Hi Arun,

Thank you for the quick reply!

Please help us with these follow-up questions:

1.       Since we are not calling libunwind from inside the signal handler, why 
is it an issue that dl_iterate_phdr() is not async-signal-safe?

2.       Would you elaborate on the reason(s) why per-thread caching in 
libunwind (along the lines of IA64) is not sufficient? We would like to fully 
understand the issues here and the challenges that we are bound to face if we 
go down that path. Please provide us with some pointers as this will 
potentially save us weeks of qualification effort.

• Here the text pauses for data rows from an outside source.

Estimates, from a fitted model

ML-estimated average atomic volume [Å³]
SiH4C6Br3 16.96
I2S2O7F2 17.32
HgH4C3Br2O 15.29
Ga0.9Al0.1N (F-43m, cubic) 11.42
HoSb4Te12 (I4_1/a, tetragonal) 32.5
Ca2IN 22.8
BaYNb2O7 13.85
Cu7V4H2Se2O22 11.88
Mn4Be3Ge3SO12 12.85
KAlS2O7 12.97
CdH6C6FNO3 (P-1, triclinic) 10.39
CaMn3O5 10.71
Sr6Nb5In3O23 13.30
Ba8Tl3MnCu4O20 15.38
Co3Pd5 13.50
HgV2H2F14 13.23
Tb2Al3Ni2 18.18
CsCdH8Ru2C4O18 11.86
Sb5Ir2O12 13.46
Li2BeC4O8 10.56
Lu7In2O2 (Imm2, orthorhombic) 20.9
KMnO6Te2 (Pbca, orthorhombic) 15.69
Cs0.04Rb0.96ClF4 18.41
EuGaAu3 20.3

| Formula | Method | Remark | Work of separation per unit area [J/m²] |
|---|---|---|---|
| Pnma YScO₃(001)/C2/c LuNbO₄(110) | ML-r²SCAN+rVV10 | this method failed a lab check | 1.72 |
| P-6m2 NbN(10-11) on R-3m Ba3P2O8(0001), fit 2 | ML-r²SCAN+rVV10 | this method failed a lab check | 0.97 |
| I4₁/amd MoB(001)/Pn3̄m Cu₂O(110) | ML-r²SCAN+rVV10 | this method failed a lab check | 2.30 |
| Pm3̄m RuAl(100)/P3₁21 GeO₂(101̄1) | ML-r²SCAN+rVV10 | this method failed a lab check | 2.80 |
| Fm3̄m Cu(100)/Cmc2₁ Al₄CO₄(010) | ML-r²SCAN+rVV10 | this method failed a lab check | 1.06 |
| P-6m2 MoC(10-10) on P63/mmc YCuO2(10-10) | ML-r²SCAN+rVV10 | this method failed a lab check | 1.36 |
| Cc Cu2GeS3(010) on Fd-3m C(111) | ML-r²SCAN+rVV10 | this method failed a lab check | 2.94 |
| Fm-3m ScN(100) on R-3m Sr2NBr(10-14) | ML-r²SCAN+rVV10 | this method failed a lab check | 0.83 |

ML-r2SCAN+rVV10 gives triclinic C10H11N3O5 [P-1] an enthalpy of formation of -0.29 eV/atom. ML-r2SCAN gives orthorhombic Sc3Co11CuNi2B6 [Cmc21] an enthalpy of formation of -0.34 eV/atom. ML-r2SCAN gives rhombohedral K4MgTi3S8 [R-3m] an enthalpy of formation of -1.59 eV/atom. ML-r2SCAN gives orthorhombic In6Ga3Mo3O7F20 [Cmmm] an enthalpy of formation of -2.46 eV/atom.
Compound & Space group & System & Method & Remark & Result \\
\hline
monoclinic La8CoGa2 & No. 12 & - & ML-r2SCAN meta-GGA & - & estimated Eg 0.00 eV \\
monoclinic Pt5TlSi & No. 10 & - & ML-r2SCAN meta-GGA & - & G 51 GPa \\
In0.0625Al0.5625Ga0.375Sb/AlSb on InP(001) & - & - & ML-HSE06 with spin–orbit coupling & this method failed a lab check & valence-band edge of In0.0625Al0.5625Ga0.375Sb above that of AlSb 0.25 eV \\
hexagonal Sc5ZrAl3 & No. 193 & - & ML-r2SCAN meta-GGA & - & ωp 2.33 eV \\
Y2WC3 & C2/m & - & ML-r2SCAN meta-GGA & - & ΔHf -0.37 eV atom⁻¹ \\
monoclinic TlSmW2O8 & No. 15 & - & ML-DD-r2SCANH & 4f levels left out & estimated Eg 4.92 eV \\
Sr4RuSe6 & C222 & - & ML-HSE06 hybrid DFT & - & estimated Eg 1.01 eV \\
Y3Ge5 contact on boron phosphide (001) & - & - & ML-r2SCAN meta-GGA & - & γ_int 0.52 J/m^2 \\
orthorhombic BaCaGd2O5 & No. 51 & - & ML-r2SCAN, quasi-harmonic to first order & - & r²SCAN orientation-averaged coefficient of linear thermal expansion at room temperature 12.1 10⁻⁶/K \\
In0.125Al0.4375Ga0.4375As/Al0.6875In0.3125As interface, strained to InP (001) & - & - & ML-HSE06 with spin–orbit coupling & this method failed a lab check & conduction-band edge of In0.3125Al0.6875As above that of In0.125Al0.4375Ga0.4375As 0.21 eV \\
monoclinic bismuth oxysulphide & No. 15 & fluorine substituting for sulfur & ML-HSE06 hybrid DFT & further charges may be stable & ε(0/+) − Ev 1.96 eV \\
GaP0.375Sb0.625/GaAs on GaP(110) & - & - & ML-HSE06 with spin–orbit coupling & this method failed a lab check & valence-band edge of GaP0.375Sb0.625 above that of GaAs 0.72 eV \\
monoclinic Co16P15N & No. 8 & - & ML-r2SCAN meta-GGA & - & ΔHf -0.42 eV atom⁻¹ \\
In0.125Ga0.875As0.8125P0.1875/GaP0.1875As0.8125 interface, strained to Ge (110) & - & - & ML-HSE06 with spin–orbit coupling & this method failed a lab check & conduction-band edge of GaAs0.8125P0.1875 above that of In0.125Ga0.875As0.8125P0.1875 0.08 eV \\
tetragonal Zn5In6Bi4S20 & No. 121 & - & ML-r2SCAN meta-GGA & - & G 22.6 GPa \\
monoclinic GdNbSiN4 (010) & No. 14 & from the bulk band edges & ML-r2SCAN+rVV10 & - & ionization potential 5.10 eV \\
cubic Be3Mn4Ge3O12S & No. 218 & - & ML-HSE06 hybrid DFT & - & ε∞ 3.09 \\
orthorhombic NbSbCo (021) & No. 63 & - & ML-r2SCAN meta-GGA & - & work function 4.46 eV \\
hexagonal Zr2FeCo3 (0001) & No. 194 & - & ML-RPBE & - & ΔE_H (RPBE) -0.68 eV \\
Sr5Ga6O14 & P21/c & Li on Sr's site & ML-HSE06 hybrid DFT & further charges may be stable & ε(-/0) − Ev 0.86 eV \\
tetragonal Ag2AuAl (001) & No. 139 & - & ML-r2SCAN meta-GGA & - & γ_surf 1.07 J/m^2 \\
cubic Al2Co6Mo6C3 & No. 227 & neutral molybdenum vacancy defect, under molybdenum-rich conditions & ML-r2SCAN meta-GGA & - & E_form 2.43 eV \\
amorphous Al0.86W0.08Ge0.06O1.483N0.112 & - & - & ML-r2SCAN+rVV10 & a learned potential made the glass & mass per unit volume 3.82 g/cm3 \\
orthorhombic ScTa3Ti7Cr3B4C9 (010) & No. 38 & - & ML-r2SCAN meta-GGA & - & γ_surf 2.29 J/m^2 \\
cubic Sc3ZrBN3 & No. 221 & - & ML-DFT (PBEsol) & - & estimated Eg 0.00 eV \\
amorphous Si0.67Y0.21Ta0.12O1.35N0.403 & - & - & ML-HSE06 hybrid DFT & a learned potential made the glass & estimated energy gap including band tails 4.12 eV \\
monolayer GaTe on VSe2 & - & - & ML-r2SCAN+rVV10 with HSE06 band edges & this method failed a lab check & Schottky barrier height for electrons 1.41 eV \\
orthorhombic YSc4Cu10Sn (111) & No. 38 & - & ML-r2SCAN meta-GGA & - & work function 3.73 eV \\
YGaO3 & Ibca & - & ML-PBE0 & without LO-TO splitting & highest-frequency Γ mode without LO–TO splitting 717 cm⁻¹ \\
amorphous Sn39As49Te12 & - & - & ML-r2SCAN+rVV10 & a learned potential made the glass & formation energy per atom (E_form) 0.01 eV atom⁻¹ \\
C38H22I2Cl2O6Zn & P-1 & - & ML-HSE06 hybrid DFT & - & estimated Eg 2.96 eV \\
amorphous 21.4Sc2O3-21.4Al2O3-34.3HfO2-22.9SiO2 (mol%) & - & - & ML-r2SCAN+rVV10 & a learned potential made the glass & mass per unit volume 4.95 g/cm3 \\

3.       Would you confirm our understanding that on Linux, the PER_THREAD 
option is implemented as no-thread option?

Thanks and Regards,
Prabhat

From: [email protected] [mailto:[email protected]] On Behalf Of Arun 
Sharma
Sent: Tuesday, January 08, 2013 6:27 PM
To: Prabhat Verma
Cc: [email protected]
Subject: Re: [Libunwind-devel] UNW_CACHE_PER_THREAD

On Tue, Jan 8, 2013 at 2:33 PM, Prabhat Verma 
<[email protected]<mailto:[email protected]>> wrote:
malloc
  observe_malloc      - our malloc hook
    unwind_stack      - Linux libunwind implementation
      unw_step (takes libunwind CACHE lock)
        dl_interate_hdr (takes dl lock)

The same deadlock may happen while THREAD 1 is in dlsym and other dl functions 
that all internally use the same recursive lock dl lock and allocate memory.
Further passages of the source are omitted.